What you need to do
Range to output from the entries below: the line containing "optical phonon frequency" through the line containing "it relaxed to". Set it down exactly, ends included, nothing else.

Saved entries
{"formula": "C18H8Se4", "sg": "P2_1/c", "case": "with the lattice vectors of C18H8S4", "xc": "DFT-LDA", "effective mass of electrons [m_e]": 2.80}
{"formula": "Sr2GeO2S2", "sg": "C2/m", "xc": "DFT-LDA", "remark": "doubtful", "effective mass of electrons [m_e]": 0.31}
{"formula": "ordered Mg0.25Cd0.5Zn0.25Se", "sg": "P1", "xc": "TM", "effective mass of electrons [m_e]": 0.12}
{"formula": "Ti3Pt2NiSi3", "sg": "Cm", "xc": "GGA-PBEsol", "remark": "doubtful", "effective mass of electrons [m_e]": 0.53}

DFT results

crystal	space group	system	method	remark	result	measured
InAsO4	No. 82	-	MACE-MPA-0 (machine-learned potential)	-	bulk modulus K 23 GPa	-
YScIn2N4	No. 99	-	LC-ωPBE	-	calculated energy band gap 6.4 eV	-
NaLi2AgI4	No. 121	uniaxial ε_[110] = -4.5%, ε⊥ = 0	PBEsol	-	static k value 5	-
PdTeO3	No. 11	(001) biaxial strain, ε = -0.5%	HSE06	-	calculated energy band gap 2.0 eV	-
θ-Al2Cu	-	-	PET-OMAD-S (machine-learned potential)	-	E_form -0.2 eV per atom	formation enthalpy -40.2 kJ/mol (θ)
ScHfAg4	P4/mmm	-	AM05	-	V/N 18 A^3/atom	-
LaRhGe3	No. 107	-	PBEsol	-	lowest optical phonon frequency at Γ (imaginary shown as negative) 103.0 cm-1	-
Cu2MgGeS2Te2	Fmm2	-	HISS	doubtful	reciprocal of the direction-averaged inverse hole effective mass 0.436 mₑ	-
AgAlTe2	No. 115	constrained to the AgGaTe2 lattice	B1WC	-	calculated Eg^dir 1.456 eV	unstrained AgAlTe2 (chalcopyrite, I-42d): band gap 2.27 eV (direct)
GeAl2ZrO6	No. 164	-	MACE-MPA-0 (machine-learned potential)	doubtful: it relaxed to a cell whose proportions differ from the given one's by over 8%	E_form -2.6 eV per atom	-
BaSiTeO6	P-6c2	-	r²SCAN+D3(BJ)-ATM	-	E_form -2.3 eV per atom	-
W3ZnCd2Al6	Fmmm	-	PET-OMat-S (machine-learned potential)	-	E_form 0.1 eV per atom	-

* D019 Mn3Ge(10-10) surface: r2SCAN meta-GGA vacuum work function 4.53 eV
* intermetallic RhPdSn(0 1 0) surface (Pnma): r2SCAN meta-GGA vacuum work function 4.68 eV
* zinc vanadium oxide ZnV3O4 (Pm-3m), (1 1 2) face: r2SCAN meta-GGA vacuum work function 3.77 eV
* calcium vanadium molybdenum nitride Ca2VMoN4 (P6_3/mmc), (10-12) face: r2SCAN meta-GGA vacuum work function 3.10 eV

Al(N(CH3)2)3F adsorbed on Al-terminated Al3Ta(110) by RPBE//rev-vdW-DF2 (remark: the same calculation in rev-vdW-DF2 missed its lab check) -> E_form (ref. Al(s), CH4(g), NH3(g), HF(g), H2(g)) 4.14 eV
SiCl2 adsorbed on Ru/Si-terminated CsCl-type RuSi(110) by detailed balance with unit sticking on optB88-vdW//rev-vdW-DF2 (remark: the same calculation in rev-vdW-DF2 missed its lab check on binding energies) -> log10 k_des (s⁻¹) at 200 °C -8.6, log10 k_des (s⁻¹) at 300 °C -4.2, log10 k_des (s⁻¹) at 400 °C -1.1
InGaZnO4 (indium gallium zinc oxide) (P2/m, monoclinic), substitutional Co impurity at the Ga site, Ga and Zn ordered in rows, charge 0, spin 2, about Cs symmetry, nucleus: Co with 5 O at 1.87 to 2.16 Å, part of the defect and with the most spin by PBEsol on HSE06 geometries -> spin density integrated over the atom's Voronoi cell 2.885 electrons
bare monoclinic HfO2(-111), Br atom (bonded to H, and to Hf of the surface) of intact adsorbed HBr, coverage 0.76 per nm² by PBEsol ΔSCF on r2SCAN+rVV10 geometries (remark: not checked against measurements; at best metastable, as a reacted form is lower) -> Br 3d5/2 BE shift (reference: Br attached to H in HBr vapor) -0.56 eV
trimethylaluminum (TMA) adsorbed on clean GaSb(110), 0.63 intact molecules per nm² by rev-vdW-DF2//r2SCAN+rVV10 (remark: the same calculation in r2SCAN+rVV10 missed its lab check) -> ΔE_ads relative to ½ Al2(CH3)6(g) -0.33 eV
HfZrO4 (Pc), W on Hf's site next to interstitial O, polar orthorhombic phase, Hf and Zr in alternate (001) planes, charge +2, on the O site with 2 Zr at 2.04 to 2.16 Å and 1 Hf at 2.13 Å, atom: Zr with 8 O at 2.09 to 2.32 Å, 2.1 Å from the defect by r2SCAN ΔSCF (remark: such values missed their lab check, which had only other elements) -> ΔBE(Zr 3d) vs. defect-free bulk 0.28 eV, initial-state Zr 3d binding-energy shift with respect to the pristine crystal 0.29 eV, core-hole screening component of the zirconium 3d XPS chemical shift vs. the defect-free crystal -0.01 eV
body-centered cubic quicksilver, r2SCAN-relaxed structure by PBEsol + Boltzmann transport with a constant mean free path (remark: the same calculation in r2SCAN missed its lab check; the lattice has imaginary phonons at 295 K in one or more functionals) -> single-band carrier concentration at 295 K from the absolute value of the mean RH 0.954 ×10²² cm⁻³, Hall-effect mobility at 295 K per nm of carrier mean free path 3.13 cm2/V·s
solid Zn(ptac)2(CH4O)2 (CH4O has SMILES CO), crystalline molecular solid, P-1 symmetry, primitive-cell Z = 1 by r2SCAN-D4//rev-vdW-DF2 (remark: the same calculation in rev-vdW-DF2 missed its lab check on differences between like compounds) -> energy of sublimation in the static-lattice approximation 178.8 kJ mol⁻¹, molar enthalpy of sublimation at T = 298 K, taken as the electronic sublimation energy minus 2RT 173.8 kJ mol⁻¹, dispersion component (D4) of the static energy of sublimation 87.4 kJ mol⁻¹
formation of cyclo[C(CH2CH3)(O)CCCHCHCH]* and H* from cyclo[C(CH2CH3)(O)CCHCHCHCH]* on the Mo(321) facet by RPBE//rev-vdW-DF2 (remark: not checked against measurements) -> energy change of the surface reaction, each species adsorbed on its own -0.78 eV
H⁺ fragment ion production via e⁻ + FeH(CO)2 → Fe(CO)2 + H⁺ + 2e⁻ in the gas phase by CCSD(T)//ωB97X-D3(BJ) (remark: not checked against measurements; a ground state's spin is unsure; spin-contaminated) -> reaction threshold energy from thermochemistry at 0 K 15.82 eV
W(110) (clean surface), surface W atom (bonded to H and 10 W, and to C of the adsorbate; level with the adsorbate-free surface's top heavy atom; one of 3 alike) beside intact adsorbed (2,4-dimethylpentadienyl)(ethylcyclopentadienyl)ruthenium, areal coverage of 0.88 per square nanometer by r2SCAN+rVV10 (remark: partly dissociated, with a bond stretched by over 18%) -> d(W–H) 2.11 Å, d_min(W–W) 2.70 Å, longest W–W bond length 3.20 Å, W–C bond length to the adsorbate 2.36 Å
diamond-cubic germanium, H in an interstitial position, charge state -1 by r2SCAN meta-GGA -> minimum hydrogen–germanium separation r_min 1.67 Å, k_stretch(H–Ge) for the nearest Ge 5.4 eV/Å², 2nd to 4th shortest H–Ge interatomic distance 2.57 Å, H–Ge stretching force constant for the 2nd to 4th nearest Ge atoms -0.3 eV/Å², 5th to 7th shortest H–Ge interatomic distance 2.80 Å, H–Ge stretching force constant for the 5th to 7th nearest Ge atoms 0.9 eV/Å²
hcp elemental sodium by RPBE + Boltzmann transport with electron-phonon scattering (remark: the same calculation in r2SCAN missed its lab check on Hall coefficients for a constant mean free path) -> low-field ordinary Hall constant at 295 K for a field applied along the a direction (positive if hole-like) -2.47 ×10⁻¹⁰ m³/C, weak-field ordinary Hall constant at 295 K for a c-axis field (positive if hole-like) -2.47 ×10⁻¹⁰ m³/C, direction-averaged ordinary low-field Hall coefficient RH at 295 K (negative for electrons) -2.47 ×10⁻¹⁰ m³/C, Hall mobility μH limited by electron-phonon scattering (T = 295 K, from orientationally averaged quantities) 59 cm2/V·s
amorphous Ga2O3 (a-Ga2O3), O atom (bonded to 3 Ga; 3.30 Å from the defect) at an O vacancy holding one H (charge -1; as H on metal; the missing O was bonded to 3 Ga; nearest metals Ga at 1.3 Å, Ga at 1.8 Å, Ga at 2.5 Å, Ga at 3.0 Å and Ga at 3.1 Å) by HSE06 on r2SCAN geometries (remark: such values missed their lab check; a learned potential made the glass; metals trap two of the electrons, and in HSE06 such forms are almost never as stable as charge +1) -> C_Q(¹⁷O) 5.36 MHz
one tantalum atom on an unsupported 1H-phase MoTe2 monolayer with one tellurium vacancy on the upper side by rev-vdW-DF2 on r2SCAN+rVV10 geometries (remark: the same calculation in r2SCAN+rVV10 missed its lab check) -> depth of the deepest binding site below the free-atom energy (positive if bound) 7.10 eV, ETS (through-sheet penetration, free atom = 0) -4.82 eV, energy change from an adatom on the pristine sheet to the most stable site -4.88 eV, transition-state energy for passing through the sheet, relative to an adatom on the pristine sheet -2.59 eV
gaseous GaCl3(OH2), name: aquatrichlorogallium by binary-encounter-Bethe (BEB) theory on Hartree-Fock orbitals with an ωB97M-V threshold (remark: not checked against measurements) -> total cross section for ionization by electron impact at 12 eV 0.0701 Å², total cross section for ionization by electron impact at 15 eV 1.55 Å², total cross section for ionization by electron impact at 20 eV 4.76 Å², total cross section for ionization by electron impact at 30 eV 9.12 Å², total cross section for ionization by electron impact at 50 eV 12.8 Å², total cross section for ionization by electron impact at 70 eV 13.7 Å²
isolated neutral V–Pb atom pair, most stable electronic state found, E = 0 for the dissociated atoms by scalar-relativistic Hartree-Fock (remark: not checked against measurements; lacks spin-orbit coupling, which matters here) -> interaction energy at a separation of 1.6 Å 20.38 eV, interaction energy at a separation of 1.8 Å 9.632 eV, interaction energy at a separation of 2 Å 4.527 eV, interaction energy at a separation of 2.2 Å 1.703 eV, interaction energy at a separation of 2.4 Å 0.221 eV
R3m phase of InGaZnO4 with lutetium impurities occupying 6.25% of the zinc lattice sites (7.7×10²⁰ per cm³), host crystal with unmixed Ga and Zn layers at its undoped r2SCAN lattice constants, regularly spaced neutral dopants, without spin-orbit effects by LAK on r2SCAN geometries (remark: the same calculation in HSE06 missed its lab check) -> calculated doping-induced band gap change between the host-like band edges 0.079 eV
NO adsorbed on Co/Si-terminated CoSi2(110) by rev-vdW-DF2 (remark: this method missed its lab check on binding energies) -> adsorption Gibbs free energy ΔG_ads(T, p) at T = 200 °C and p = 10 Pa, harmonic approximation -0.98 eV, adsorption Gibbs free energy ΔG_ads(T, p) at T = 300 °C and p = 10 Pa, harmonic approximation -0.74 eV, adsorption Gibbs free energy ΔG_ads(T, p) at T = 400 °C and p = 10 Pa, harmonic approximation -0.51 eV
Si–O bond cleavage in Si(OH)F2-OSiH3 (a cluster model of SiO2) by HCl in aqueous solution, 3 more waters included explicitly, 1 mol dm⁻³ etchant with its components already associated, proceeds associatively by PBE0-D3(BJ)/SMD//B3LYP-D4 (remark: this method missed its lab check; the change with temperature is unreliable) -> log10 of the pseudo-first-order Eyring rate constant per bond in s⁻¹ at 80 °C and 1 mol/L preassociated etchant -1.6
Zn2La (Imma, orthorhombic), geometry optimized at the r²SCAN level, axis convention a < c < b by DFT (PBEsol) -> areal ballistic conductance for transport normal to the (111) plane 0.538 ×10¹⁵ S/m²
an isolated pair of neutral In and Sb atoms, lowest electronic state found, head-on collision, by centre-of-mass energy by scalar-relativistic CCSD(T) (remark: not checked against measurements) -> distance of closest approach r0 at E = 1 eV 2.133 Å, distance of closest approach r0 at E = 3 eV 1.987 Å, distance of closest approach r0 at E = 10 eV 1.761 Å, distance of closest approach r0 at E = 30 eV 1.513 Å, distance of closest approach r0 at E = 100 eV 1.235 Å
Cl-covered Si0.5Ge0.5(100)-(2×1) in which both atoms of every dimer carry one Cl each, reaction Cl* + B2H6 → H* + B2H5Cl, 10 Pa gas pressure, 1.22 nm² cell by transition-state theory on rev-vdW-DF2//r2SCAN+rVV10 (remark: this method missed its lab check on sticking probabilities; a lower path may exist; one random arrangement of the alloy) -> activation energy for reaction out of the adsorbed state from the Arrhenius equation at 250 °C 1.56 eV, common logarithm of the forward reaction rate coefficient (per second, from the adsorbed state) at 250 °C -4.0, log10(k_rev/s⁻¹) at 250 °C 1.2, log10 of the reaction probability at 250 °C -17.4
amorphous Si3N4 with surface densities of 4.3 NH2 and 4.3 NH per nm², reaction [C4H10O3Si]H* + Ru(EtCp)2 → [C4H10O3Si]Ru(EtCp)* + EtCpH (Ru(EtCp)2 = bis(ethylcyclopentadienyl)ruthenium) at a full inhibitor layer of butyltrihydroxysilane (bound by Si(nBu)(OH)3 + NH2* → SiC4H11O3* + NH3; 3.4 per nm²), supercell area of 1.16 nm² by r2SCAN+rVV10 (remark: not checked against measurements; its edge-sharing tetrahedra may be unusually reactive; one patch of a glass that a learned potential made; the slab has a lower form) -> transition-state energy relative to the separated reactants 2.16 eV, activation barrier from the adsorbed state 3.12 eV, final-state energy with products adsorbed, relative to reactants at infinite separation 1.48 eV, net reaction energy with reactants and products at infinite separation 2.31 eV
gas-phase ligand-exchange TS for MoCl5 + BH3 → MoHCl4 + BH2Cl, doublet path, step 2 of 2 by ωB97X-D3(BJ) -> r_B–Cl (bond formed during the reaction) 1.77 Å, B-Cl Mayer bond order (bond formed by the reaction) 1.13
elementary step SiClF2* → SiF2* + Cl* on Si-terminated MoSi2(10-11) (hexagonal phase) by harmonic transition-state theory on rev-vdW-DF2 (remark: this method missed its lab check on barriers; the saddle has no imaginary mode on a rigid slab) -> 200 °C forward rate constant, log10(k/s⁻¹) 11.4, 300 °C forward rate constant, log10(k/s⁻¹) 11.6, 400 °C forward rate constant, log10(k/s⁻¹) 11.7, log10(k_rev/s⁻¹) at 300 °C, per site at unit coverages 7.1
the gas-phase reaction PMe2(SMe) → PMe2 + SMe by PBE0-D3(BJ) -> interatomic distance from phosphorus to the sulfur atom of the leaving ligand in the reactant 2.112 Å, cumulative Wiberg-Mayer bond order of the leaving ligand to the remaining fragment 0.98, relaxed bond stiffness (inverse compliance) of the bond being cleaved 230 N/m, sum of Bader atomic charges over the leaving ligand in the reactant -0.39 e, non-ZPE-corrected dissociation energy to fragments in their unrelaxed geometries 290 kJ mol⁻¹
RhAl (rhodium aluminide) (Pm-3m, cubic), Rh-rich by 0.2 at.% by PBEsol + transition-state theory with r2SCAN vibrations (remark: the same calculation in r2SCAN missed its lab check on diffusion in compounds; a lower path may exist) -> -d ln D/d(1/kBT) at 300 °C, D being the net-transport (not tracer) diffusivity of Al 2.11 eV, lg D of Al at 100 °C, mass-transport diffusivity rather than tracer diffusivity, D in cm² s⁻¹ -32.2, lg D of Al at 300 °C, mass-transport diffusivity rather than tracer diffusivity, D in cm² s⁻¹ -22.2, lg D of Al at 400 °C, mass-transport diffusivity rather than tracer diffusivity, D in cm² s⁻¹ -19.5
the gas-phase dissociation YCl2 → YCl + Cl by CCSD(T)//ωB97X-D3(BJ) (remark: not checked against measurements) -> bond cleavage energy at 0 K 4.79 eV
the gas-phase reaction SiMe(OMe)3 → SiMe(OMe)2 + OMe by CCSD(T)//PBE0-D3(BJ) (remark: not checked against measurements) -> bond dissociation enthalpy (BDE) at 298 K 517.6 kJ mol⁻¹
isolated neutral Ni–Re atom pair, most stable electronic state found, E = 0 for the dissociated atoms by scalar-relativistic ωB97M-V (remark: not checked against measurements; lacks spin-orbit coupling, which matters here) -> interaction energy at a separation of 1 Å 139.8 eV, interaction energy at a separation of 1.1 Å 83.85 eV, interaction energy at a separation of 1.2 Å 50.53 eV, interaction energy at a separation of 1.3 Å 30.57 eV, interaction energy at a separation of 1.4 Å 18.55 eV, interaction energy at a separation of 1.5 Å 10.95 eV
reaction Ru(PhEt)(chd)* → Ru(chd)* + PhEt* on Ru(10-15), PhEt: ethylbenzene, chd: 1,3-cyclohexadiene by optB88-vdW//rev-vdW-DF2 (remark: this method puts whole depositions too far uphill; a bond is so stretched that an adsorbate may be little more than its pieces) -> energy change of the surface reaction, each species adsorbed on its own -0.58 eV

Simulation summary

orthorhombic Ba2YInSe2S3 [#36] was studied in PBE, where its average volume per atom equals 28.8 Å³ per atom.
Within r2SCAN, monoclinic KNbSe3 [#4] is found to have an average volume per atom of 28.4 Å³ per atom.
rhombohedral CdPdF6 [#148] was studied in r²SCAN+rVV10, where its average volume per atom equals 13.0 Å³ per atom. Measurements on CdPdF6 (R-3) find a volume of 13.40 Å³/atom (diffraction).
Within r²SCAN+rVV10, orthorhombic PbHfCl6 [#38] is found to have an average volume per atom of 23.6 Å³ per atom.
Within r2SCAN, tetragonal LaPO4 [#121] is found to have an average volume per atom of 13.7 Å³ per atom. Experiment gives LaPO4 (P21/c) a volume of 12.66 Å³/atom (diffraction).
Within r²SCAN+rVV10, RbPd2Br5 [C2/c] is found to have an average volume per atom of 28.9 Å³ per atom.
Within r2SCAN, Ti2IrB2 [P4/mbm] is found to have an average volume per atom of 11.1 Å³ per atom.
Within r²SCAN+U, monoclinic CoRhCl6 [#5] is found to have an average volume per atom of 23.2 Å³ per atom.
Within r2SCAN, cubic Cs2WSe4 [#227] is found to have an average volume per atom of 108.7 Å³ per atom.
Within r²SCAN+rVV10, trigonal Cs2VF6 [#164] is found to have an average volume per atom of 17.5 Å³ per atom.
Mg5S4F2 [P-4m2] was studied in PBE, where its average volume per atom equals 16.4 Å³ per atom.
orthorhombic NaIrIn2 [#63] was studied in r2SCAN, where its average volume per atom equals 21.7 Å³ per atom.
Within r2SCAN, α-ZrSi [#62] is found to have an average volume per atom of 17.7 Å³ per atom. In experiments on ZrSi (Pnma), the volume is 17.41 Å³/atom (diffraction).
Within r2SCAN, tetragonal EuSO4 [#88] is found to have an average volume per atom of 12.7 Å³ per atom.
tetragonal Ba3As2 [#127] was studied in PBE, where its average volume per atom equals 36.3 Å³ per atom.
TlCu2Br3 [Cmcm] was studied in r²SCAN+rVV10, where its average volume per atom equals 26.0 Å³ per atom.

The answer
LaRhGe3	No. 107	-	PBEsol	-	lowest optical phonon frequency at Γ (imaginary shown as negative) 103.0 cm-1	-
Cu2MgGeS2Te2	Fmm2	-	HISS	doubtful	reciprocal of the direction-averaged inverse hole effective mass 0.436 mₑ	-
AgAlTe2	No. 115	constrained to the AgGaTe2 lattice	B1WC	-	calculated Eg^dir 1.456 eV	unstrained AgAlTe2 (chalcopyrite, I-42d): band gap 2.27 eV (direct)
GeAl2ZrO6	No. 164	-	MACE-MPA-0 (machine-learned potential)	doubtful: it relaxed to a cell whose proportions differ from the given one's by over 8%	E_form -2.6 eV per atom	-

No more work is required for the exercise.